Records Show Uvalde Police Chief Who Slowed Shooting Response Had Relevant Training Just Months Prior
The police chief who stopped officers from directly engaging the active gunman during the Tuesday shooting at Robb Elementary School in Uvalde, Texas, had recently completed active shooter response training.
Police Chief Peter Arredondo of the Uvalde Consolidated Independent School District had finished an eight-hour active shooter course on Dec. 17, 2021, public records obtained by NBC News show.
He completed the same course on Aug. 25, 2020, the outlet reported.
Arredondo reportedly ordered at least 19 officers not to enter the classroom where Salvador Ramos carried out the hour-long massacre.
He told his officers not to break in because he thought the shooter had barricaded himself and that children were no longer in danger, according to Steve McCraw, director of the Texas Department of Public Safety.
“From the benefit of hindsight, where I’m standing now, of course, it was not the right decision. It was the wrong decision.

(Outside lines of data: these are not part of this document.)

First-principles data

PBE+D3(BJ) gives W4S3Se5 (space group Cm) (-3% [010] uniaxial strain) a lattice constant a of 25.83 Å, a lattice constant b of 3.133 Å, a lattice constant c of 5.617 Å, a density of 9.164 g/cm³, a mean distance to the nearest neighbour of 2.450 Å and a shortest distance from Se to its first shell of neighbours of 2.512 Å. PBEsol predicts that Fe3Ni2 (space group C2/m) (+2.4% (100) biaxial strain) has a magnetic moment of 1.78 μB per atom. When unstrained Fe0.6Ni0.4 (alloy, Fm-3m) is measured, the saturation moment per atom is 1.78 μB (magnetisation). PBEsol gives GeSi2O6 (space group C2) (-0.75% [001] uniaxial strain) (remark: doubtful) a hole mass (harmonic mean over directions) of 3.349 m_e. PBE predicts that half-Heusler ScAuSn (space group F-43m) (+3% uniaxial strain along [001]) has a density of 8.589 g/cm³, a mean distance to the nearest neighbour of 2.830 Å, a shortest distance from Sn to its first shell of neighbours of 2.830 Å, a longest distance from Sn to its first shell of neighbours of 2.830 Å and a mean transverse strain of -0.988 %. PBEsol gives CaCrCl5 (space group C2/c) a volume of 24.0 Å³ per atom. PBEsol gives PbCaFeBiO6 (space group F-43m) a density of 7.648 g/cm³, a mean distance to the nearest neighbour of 2.096 Å, a lattice constant a of 8.083 Å and a mean distance from the Pb site to its 12 nearest neighbours of 2.862 Å. GFN1-xTB (tight binding) gives SnGeSi5C5 (space group Cm) (+2% biaxial strain in the (001) plane) a density of states within about 0.4 eV of the Fermi level of 0.189 states/eV per atom. PBEsol gives Au (space group Fm-3m) an elastic constant C44 of 35.87 GPa. Experiment gives it a C44 of 42 GPa (fcc). r2SCAN gives BaHfSi3O9 (space group P-6c2) (ε_biax = +1.6% in the (0001) plane, all other strains zero) (remark: doubtful) a hole mass (harmonic mean over directions) of 2.467 m_e. PBEsol gives NiBi (space group P63/mmc) (keeping the NiSb lattice) a mean distance to the nearest neighbour of 2.565 Å and a mean distance from the Bi site to its 6 nearest neighbours of 2.591 Å. PBEsol gives MgZnSe2 (space group Cm) a calculated smallest direct gap of 1.755 eV. PW91 gives a sheet of TaWSe4 (+2% uniaxial strain in its plane, at right angles to a shortest lattice vector) a work function of 5.32 eV.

## CaMgPF (space group P4/nmm)
LDA results
theoretical band gap: 1.47 eV

## Ti<sub>3</sub>Ru<sub>2</sub>Al (space group #123)
LDA (VWN) results
DOS within ~0.2 eV of E<sub>F</sub>: 0.756 states/eV per atom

Computed values

CdSnSe₂ (P4mm) was studied in LDA, where its electronic DOS in a window of about ±0.2 eV centered on the Fermi energy equals 0.217 states/eV per atom and its mean Fermi velocity ⟨vF⟩ equals 4.758 10⁵ m/s.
Simulation summary

According to r2SCAN, the (130) V₃GeN surface [Cmcm] (Ge-terminated, with 3 V beneath) has an outer atoms move out from slab middle (Ge) of 0.16 Å.

According to r2SCAN, the (011) RbV₃O₈ surface [P2₁/m] (O-terminated, with O and O beneath) has an outer atoms move out from slab middle (O) of 0.06 Å.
We ran r²SCAN on the (011) surface of UPtGe [Imm2] (top layer Pt, then U) and found that its work function is 3.52 eV.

crystal	space group	system	functional	remark	result
Mg6GaSb	Pmm2	Sn substituting for Sb, 1 in 4	r2SCAN+D3(BJ)	-	D(E) averaged from about 0.4 eV below to about 0.4 eV above EF 0.412 states/eV per atom
trigonal ordered In0.5Ga0.25Al0.25Sb	P3m1	substitutional lead impurity at the indium site (Pb_In) (site 2 of 2), sublattice concentration 1/8	DFT-PBE	doubtful	substitution energy E_sub 0.82 eV
t-hafnia	-	(100) facet, 9.0 Å thick film	HSE06@PBE	-	IP 6.22 eV
InSb3Se4Te2	-	sheet	DFT-PBEsol	doubtful	electron affinity 4.87 eV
| crystal | symmetry | functional | D_calc [g/cm³] | ΔE vs. competing phases [meV per atom] | cohesive energy Ec [eV atom⁻¹] | experimental value |
|---|---|---|---|---|---|---|
| Rb2CuAuC4 | No. 164 | r2SCAN | 3.15 | 345 | 4.68 | - |
| wurtzite MnS | - | r2SCAN+rVV10 | 3.43 | -62 | 4.37 | density = 3.248 g/cm³ (wurtzite); MnS (Fm-3m): cohesive energy = 4.03 eV per atom |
DFT results

Compound; Space group; Theory; Remark; Result
tetragonal RuAu6Al; P4/mmm; MACE-MPA-0 (machine-learned potential); doubtful: it relaxed to a cell whose proportions differ from the given one's by over 8%; "VRH shear modulus G 22.14 GPa; Young's modulus E in the Hill approximation 62.97 GPa; C11 150.7 GPa; C12 128.1 GPa; C13 124.8 GPa; C33 158.6 GPa"
hexagonal BaZn2Si; P6_3/mmc; r²SCAN; -; "theoretical density 5.223 g/cm3; mean NN distance 2.771 Å; a-axis length 4.303 Å; lattice parameter c 11.74 Å; shortest interatomic distance involving Zn 2.581 Å"
hexagonal copper hydride; P6_3mc; HSE06; -; calculated E_g 1.58 eV
monoclinic Hf3TiTe8; C2/m; rev-vdW-DF2; -; density of states N(E) averaged over approximately E_F ± 0.4 eV 0.378 states/eV per atom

* Ca₃Ag₃As₂P [P6̄, No. 174]: r2SCAN highest phonon frequency at q = 0 for the cell used in the calculation 249.6 1/cm, enthalpy of mixing ΔH_mix from the P6̄2m end members CaAgP and CaAgAs 0.662 meV/atom
* Sn [Cmcm, No. 63]: PET-MAD-S 1.6 (machine-learned potential) highest phonon frequency at q = 0 for the cell used in the calculation 184.2 1/cm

DFT results

| compound | space group | system | method | remark | result |
|---|---|---|---|---|---|
| Ti2PtCuAl2 | P-6m2 | (11-20) slab, d_slab = 6.5 Å | MS-B86bl | doubtful: it includes the strain energy of another functional's geometry | surface energy σ 1.88 J/m² |
| TaO | Pm-3m | (110) surface, 6.9 Å film | HSE06 hybrid DFT | - | DOS within ~0.2 eV of EF 0.335 states/eV per atom |
| Nb2Cr3Al | R-3m | - | HSE06 hybrid DFT | - | DOS within ~0.4 eV of EF 0.430 states/eV per atom |
| TiPt2Cu | P4/mmm | - | r2SCAN meta-GGA | - | calculated band gap 0.00 eV |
We ran DD-r2SCANH with spin-orbit coupling on La₂MgO₄ (I4/mmm, tetragonal) and found that its difference between the lowest direct and fundamental band gaps (E_dir − E_g) in DD-r2SCANH is 0.10 eV.
We ran hybrid DFT (HSE06) on Tl₄OF₂ (C2/m, monoclinic) and found that its theoretical smallest direct gap is 1.79 eV.
We ran DFT (PBE) on Li₆PbSi (P4/mmm, tetragonal) (compare: mixture) and found that its volume per atom (PBE) is 16.54 Å³ per atom and its ΔE_f (PBE) is -0.271 eV/atom.
We ran DFT (r2SCAN) on Y₂Mo₃Sn₄ (P2₁/c, monoclinic) and found that its cell volume per atom is 21 Å³ per atom.
We ran DFT (PBEsol) on BaGe₃ (P6₃/mmc, hexagonal) (wavelength: 633, thickness: 10) and found that its minimum plasma energy over polarizations is 2.85 eV, its spectral reflectance at 633 nm is 56 %, its plasmonic figure of merit −ε′/ε″ at 633 nm is 0.00, its CIE 1976 lightness (L*) is 81, its color coordinate a* is -1 and its b* color value (+ yellow, − blue) is 2.
When CsSnBr₂F (P2₁/c, monoclinic) is calculated with r2SCAN+rVV10, the crystallographic density D_x is 4.20 g cm⁻³ and the E_coh per atom is 3.42 eV/atom.
We ran DFT (r2SCAN) on Ca2ZnP2 (Pmmn) and found that its cell volume per atom is 22 Å³ per atom.
We ran hybrid DFT (HSE06) on alpha-Na₃PO₄ and found that its theoretical E_g is 6.2 eV.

Period,” McCraw said during a Friday news conference. “There was no excuse for that.”
Ramos was eventually killed by U.S. Border Patrol agents after they ignored instructions from local law enforcement not to enter the school.

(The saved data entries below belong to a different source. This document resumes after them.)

Calculated properties

At the r2SCAN+D3(BJ)-ATM level, Al$_3$Sc$_3$N$_2$O$_6$ (C2/m, No. 12) shows an electron band mass of 0.88 m_0.

According to TM, MgCd3STe3 (R3m) has an electron band mass of 0.14 m_0.

At the r2SCAN meta-GGA level, Sn$_2$ScLiO$_6$ (R3, No. 146) shows an electron band mass of 0.42 m_0.

According to SCAN, ZnCsP (P6$_3$/mmc, No. 194) has an electron band mass of 0.36 m_0.

According to AM05, AlInSi2O7 (C2) has an electron band mass of 0.43 m_0.

According to r2SCAN meta-GGA, Hg2Be3S5 (R3m) has an electron band mass of 0.23 m_0.

At the r2SCAN+D3(BJ)-ATM level, Ca$_4$P$_2$ClI (R$\bar{3}$m, No. 166) shows an electron band mass of 0.47 m_0.

At the TPSS level, BeRbP (P6$_3$/mmc, No. 194) shows an electron band mass of 0.35 m_0.

According to DFT (PBEsol), KLiPdCl6 (P312) (remark: doubtful) has an electron band mass of 5.97 m_0.

At the DFT-LDA level, Zn$_2$Ge$_2$P$_3$Sb (C2, No. 5) (remark: doubtful) shows an electron band mass of 0.08 m_0.

According to DFT (PBEsol), Fr2Li3Br5 (C2/m) has an electron band mass of 0.32 m_0.

At the DFT (PBEsol) level, Mg$_2$CaP$_2$ (P$\bar{3}$m1, No. 164) shows an electron band mass of 0.40 m_0.

According to rVV10, Mo4SSe5Te2 (Pm) (remark: doubtful) has an electron band mass of 0.64 m_0.

According to MVS, ScBaTe$_3$ (C2/m, No. 12) has an electron band mass of 0.56 m_0.

At the HSE06 hybrid DFT level, GaInB$_3$N$_5$ (Cm, No. 8) shows an electron band mass of 0.49 m_0.

At the r2SCAN+D4 level, Ca$_3$BPO$_3$ (P6$_3$/mmc, No. 194) shows an electron band mass of 0.93 m_0.

According to r2SCAN meta-GGA, Ba2Ga2O5 (Imma) has an electron band mass of 0.24 m_0.

According to DFT (PBEsol), BeZn2HgTe4 (P-42m) (remark: doubtful) has an electron band mass of 0.13 m_0.

At the TASK level, AgGaSe2O8 (C2/m) shows an electron band mass of 0.50 m_0.

According to HSE06 hybrid DFT, K4H4TeS3 (P1) has an electron band mass of 0.41 m_0.

According to MVS, BaAs (P$\bar{6}$m2, No. 187) has an electron band mass of 0.22 m_0.

According to DFT (PBEsol), In$_5$P$_3$S$_3$ (Pmm2, No. 25) has an electron band mass of 0.11 m_0.

According to r2SCAN meta-GGA, K$_2$TeBr$_4$I$_2$ (I4/m, No. 87) has an electron band mass of 0.63 m_0.

At the DFT (PBEsol) level, BiBaLi (P$\bar{6}$m2, No. 187) shows an electron band mass of 0.07 m_0.

According to r2SCAN meta-GGA, Na$_2$TeBr$_6$ (Fm$\bar{3}$m, No. 225) has an electron band mass of 0.37 m_0.

At the r2SCAN meta-GGA level, Sr2SbCl (R-3m) (remark: doubtful) shows an electron band mass of 0.43 m_0.

At the HSE06 hybrid DFT level, Sn$_2$HgPb$_2$S$_5$ (R$\bar{3}$m, No. 166) shows an electron band mass of 0.19 m_0.

At the HLE17 level, Cd$_5$S$_2$SeTe$_2$ (I$\bar{4}$m2, No. 119) shows an electron band mass of 0.15 m_0.

At the BEEF-vdW level, ZnCdMg$_2$Te$_4$ (Cm, No. 8) shows an electron band mass of 0.13 m_0.

At the MS1 level, Cs$_3$F$_2$Cl (P$\bar{3}$m1, No. 164) shows an electron band mass of 0.45 m_0.

At the WC level, AlInCaCl$_4$F$_2$ (C2, No. 5) shows an electron band mass of 0.68 m_0.

At the r2SCAN meta-GGA level, Lu$_4$Te$_3$SeS$_3$ (C2, No. 5) (remark: doubtful) shows an electron band mass of 0.37 m_0.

Calculated properties

Ga2AlP3 (space group I-4m2), (100) surface, 7.7 Å film by DFT (PBEsol) -> surface energy 0.91 J/m^2
(100)-oriented WMo surface (space group Cmmm), thickness t = 6.3 Å by vdW-DF-cx (remark: doubtful: it includes the strain energy of another functional's geometry) -> surface energy 4.20 J/m^2
(110)-oriented CsCl-type LiAg surface, thickness t = 8.9 Å by r2SCAN+D3(BJ) -> surface energy 0.97 J/m^2
Sc2InN3 (space group P21/m), (100) surface, 11.1 Å film by DFT (PBE) (remark: doubtful: it includes the strain energy of another functional's geometry) -> surface energy 2.35 J/m^2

The training course Arredondo took clearly lays out how officers should “compare/contrast an active shooter event and a hostage or barricade crisis,” NBC reported.
Arredondo spent time looking for keys to the school instead of sending officers to fight Ramos, according to the outlet.
The police chief did not stand alongside McCraw during the news conference on Friday and McCraw did not mention him by name.
Just weeks before the shooting, Arredondo won an election to become a member of the city council, the San Antonio Express-News reported.
Now, however, the 25-year law enforcement veteran faces criticism for his decision not to breach the classroom where Ramos killed 19 children and two adults.
“We’re still trying to determine if he had a radio on him, if he was monitoring the communication channels,” a source familiar with state investigations told the New York Post.
The source said a key determination will be whether “911 calls were being communicated to the officers or the incident commander.”
“If they were being relayed, it also raises questions as to why it was not treated as an active shooter situation,” the source said.
The source added that the issue facing investigators is confusion surrounding who was on the crime scene, considering that officers from several agencies responded to 911 calls.
However, one cop who was present at the scene told the Post that Arredondo has been misrepresented.
“It’s a lie that Arrendondo told everyone to stand down,” the officer said. “It’s a lie. And we’re all getting death threats. It’s a f***g nightmare.”